Whether the terms are sufficiently promissory in nature
 
The meaning of an agreement is to be discovered from the words used, read in the context of the circumstances in which the agreement was made (Bank of Credit and Commerce International SA v Munawar Ali, Sultana Runi Khan and Others [2001] 1 All ER 961).
 
Whether the essential and critical terms have been agreed upon
 
While there is a presumption with commercial arrangements that parties intend to create legal relations, and that the courts should strive to give effect to the express arrangements and expectations of those engaged in business, nonetheless there can be no binding and enforceable obligation unless the terms of the bargain, or at least their essential and critical terms, have been agreed upon (Atco Controls Pty Ltd (in Liquidation) v Newtronics Pty Ltd [2009] VSCA 238).
 
The Court of Appeal concluded that the effect to be attributed to a letter of comfort (or letter of awareness) is essentially a matter of construction and each case must be determined based on its own facts and circumstances.
 
Application to the facts
 
Two of the Government’s witnesses testified that the draft letter of comfort was proposed by MARC. A letter dated 28 September 2006 was produced wherein MITP requested MOA to immediately release the letter of comfort and reiterated that “the wording in the support letter does not amount to any guarantee from MOA but merely a strong support letter from MOA reaffirming what is required in the Shareholders Agreement dated 26.10.2004.” Based on the above evidence, the Court was satisfied that the Government did not intend to be legally bound by the terms of the letter of comfort.
 
The Court of Appeal then turned to the issue of reliance by the subscribers of the Islamic bonds.
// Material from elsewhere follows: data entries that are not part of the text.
ZnCr2F12 in P-1, (110) surface, from the bulk band edges; ML-HSE06; electron affinity χ: 8.0 eV
lithium zinc titanium fluoride LiZnTiF7 in R3, (01-12) surface plane, from the bulk band edges; ML-HSE06; electron affinity χ: 4.7 eV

Properties predicted by machine learning for known or invented materials (not calculations):

ML-DFT-r2SCAN gives WIr9Ga2 (P4/mmm, #123) an elastic shear modulus of 167 GPa.
ML-r²SCAN+rVV10 gives S5Cu4 (C2/m, #12) an elastic shear modulus of 21.8 GPa.
ML-DFT-r2SCAN gives WMnCo2 (P4/mmm, #123) an elastic shear modulus of 117 GPa.
ML-DFT-r2SCAN gives ordered In0.75Al0.25P (I-42m, #121) an elastic shear modulus of 38.3 GPa.
ML-r²SCAN+rVV10 predicts that LaZr2SiP2S12Cl (P-1, #2) has an elastic shear modulus of 11.7 GPa.
ML-DFT-r2SCAN predicts that CaLa4ScAl6 (P3m1, #156) has an elastic shear modulus of 35.3 GPa.
ML-DFT-r2SCAN predicts that CaPt4Si4 (I4/m, #87) has an elastic shear modulus of 46.5 GPa.
ML-DFT-r2SCAN gives Mn9Co10Rh5 (R-3m) an elastic shear modulus of 81 GPa.
ML-r²SCAN+D4 gives Co2GaAs (R-3, #148) an elastic shear modulus of 69 GPa.
ML-DFT-r2SCAN gives MgMnB4 (Cmmm, #65) an elastic shear modulus of 170 GPa.
ML-r²SCAN+rVV10 gives CdGa4Sb4Se (Cm, #8) an elastic shear modulus of 30.1 GPa.
ML-r²SCAN+rVV10 gives YScSi6 (Pmmn) an elastic shear modulus of 69 GPa.
ML-r²SCAN+rVV10 gives Nd3NiAlS7 (P63, #173) an elastic shear modulus of 34.7 GPa.
ML-DFT-r2SCAN gives SrRhF6 (Fm-3m, #225) an elastic shear modulus of 16.3 GPa.
ML-DFT-r2SCAN gives Na2MgScSn4Hg (P4/mmm) an elastic shear modulus of 18.3 GPa.
ML-DFT-r2SCAN predicts that PdInSn2 (P21/m, #11) has an elastic shear modulus of 21.2 GPa.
Surrogate-model predictions

We ran ML-DFT (r2SCAN) on monoclinic Sr₄Cu₂RhW₄C₇ (space group C2/m, No. 12) and found that its Ranganathan–Ostoja-Starzewski anisotropy index is 2.04.
We ran ML-DFT (r2SCAN) on BaSe (space group Fm-3m) and found that its Ranganathan–Ostoja-Starzewski anisotropy index is 1.18.
We ran ML-DFT (r2SCAN) on trigonal MgAl₂Ge₂ (space group P3̄m1, No. 164) and found that its Ranganathan–Ostoja-Starzewski anisotropy index is 0.50.
When CuMnGe2S6 (space group C2) is calculated with ML-r²SCAN+rVV10, the Ranganathan–Ostoja-Starzewski anisotropy index is 2.10.
When hexagonal Na₂B₃C₃ (space group P6₃/mcm, No. 193) is calculated with ML-DFT (r2SCAN), the Ranganathan–Ostoja-Starzewski anisotropy index is 9.0.
When tetragonal NbVHf₄Mo₂ (space group P4̄m2, No. 115) is calculated with ML-DFT (r2SCAN), the Ranganathan–Ostoja-Starzewski anisotropy index is 0.268.
We ran ML-DFT (r2SCAN) on cubic KBaYWO₆ (space group F4̄3m, No. 216) and found that its Ranganathan–Ostoja-Starzewski anisotropy index is 0.234.
We ran ML-DFT (r2SCAN) on monoclinic RaSrAl₄ZnO (space group Cm, No. 8) and found that its Ranganathan–Ostoja-Starzewski anisotropy index is 0.56.
When tetragonal ThAg₃Ga₄ (space group P4/mmm, No. 123) is calculated with ML-DFT (r2SCAN), the Ranganathan–Ostoja-Starzewski anisotropy index is 1.47.
We ran ML-DFT (r2SCAN) on cubic PdZn₃N (space group Pm3̄m, No. 221) and found that its Ranganathan–Ostoja-Starzewski anisotropy index is 0.46.
When tetragonal CsPO₂F₂ (space group I4₁/amd, No. 141) is calculated with ML-DFT (r2SCAN), the Ranganathan–Ostoja-Starzewski anisotropy index is 2.44.
When rhombohedral La₄PdAg₂Al (space group R3̄m, No. 166) is calculated with ML-DFT (r2SCAN), the Ranganathan–Ostoja-Starzewski anisotropy index is 0.88.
Crystal; Symmetry; Functional; Result
CaSi2O5; Pnma; ML-r2SCAN, quasi-harmonic to first order; r²SCAN orientation-averaged coefficient of linear thermal expansion at 300 K 7.8 10⁻⁶/K
CaMgMo6S8; P1; ML-r2SCAN+rVV10; average linear thermal expansion coefficient at 300 K 9.9 10⁻⁶/K
Mg5Ge5Pd4Pt6; R3c; ML-r2SCAN, quasi-harmonic to first order; r²SCAN orientation-averaged coefficient of linear thermal expansion at 300 K 13.0 10⁻⁶/K
Hf5Si3; P63/mcm; ML-DFT-r2SCAN; average linear thermal expansion coefficient at 300 K 7.0 10⁻⁶/K
TlAlP2S6; P-31c; ML-r2SCAN+rVV10, quasi-harmonic to first order; r²SCAN orientation-averaged coefficient of linear thermal expansion at 300 K 16.4 10⁻⁶/K
BaAc2O4; Fd-3m; ML-r2SCAN, quasi-harmonic to first order; r²SCAN orientation-averaged coefficient of linear thermal expansion at 300 K 6.2 10⁻⁶/K
Mg2V4SiI3; Ibam; ML-r2SCAN, quasi-harmonic to first order; r²SCAN orientation-averaged coefficient of linear thermal expansion at 300 K 18.4 10⁻⁶/K
Cu6BiSb; P-6m2; ML-r2SCAN, quasi-harmonic to first order; r²SCAN orientation-averaged coefficient of linear thermal expansion at 300 K 22.4 10⁻⁶/K
Co2O; I4/mcm; ML-DFT-r2SCAN; average linear thermal expansion coefficient at 300 K 12.1 10⁻⁶/K
Ba2ZnCd6S9; P-3m1; ML-r2SCAN+rVV10, quasi-harmonic to first order; r²SCAN orientation-averaged coefficient of linear thermal expansion at 300 K 12.6 10⁻⁶/K
SrCoN3; Cmcm; ML-DFT-r2SCAN; average linear thermal expansion coefficient at 300 K 12.4 10⁻⁶/K
VAsO4F; Cmmm; ML-r2SCAN, quasi-harmonic to first order; r²SCAN orientation-averaged coefficient of linear thermal expansion at 300 K 8.3 10⁻⁶/K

The Court upheld the High Court Judge’s finding that the subscribers did not rely solely on the letter of comfort even though it was acknowledged that the letter of comfort was the main factor for the A+ rating given to the bonds. The Court of Appeal noted that this conclusion was reached based on the trial judge’s assessment of the evidence of two of the Trustee’s witnesses.
 
The Court of Appeal then examined the words used in the letter of comfort. The Court was of the view that the words used in the letter of comfort did not contain words which convey the idea that the Government would be undertaking a contractual obligation.
 
The Court of Appeal quoted the words of Tadgell J in the Supreme Court of Victoria case of Commonwealth Banking of Australia v TLI Management Pty Ltd [1990] VR 510, “it would have been very simple, if that had been intended, to have used words of promise, such as “we agree”, “we undertake”, or even “we promise”. The words “we confirm that we will …” were, in the circumstances, at least ambiguous”. The Court of Appeal opined that the absence of such words of promise further fortified the Government’s argument that the letter of comfort did not have any binding effect on them.
 
CONCLUSION
 
Based on the Court of Appeal’s decision, one may conclude that the factual matrix behind the issuance of the letter, the intention of the parties, and an analysis of the language used, will be key determinants in deciding the legal effect of a letter of comfort.
 
While it is possible for letters of comfort to carry little legal weight, it is also possible that some letters of comfort may be interpreted as containing binding legal obligations even though the parties may not have intended as such. It would primarily depend on whether the wordings used indicate such an intention.
 
Perhaps the lesson to take away from this case is that utmost care must be given to the drafting of a letter of comfort or before accepting one, as the case may be, to ensure that the words used are unambiguous and accurately reflect the intention of the parties.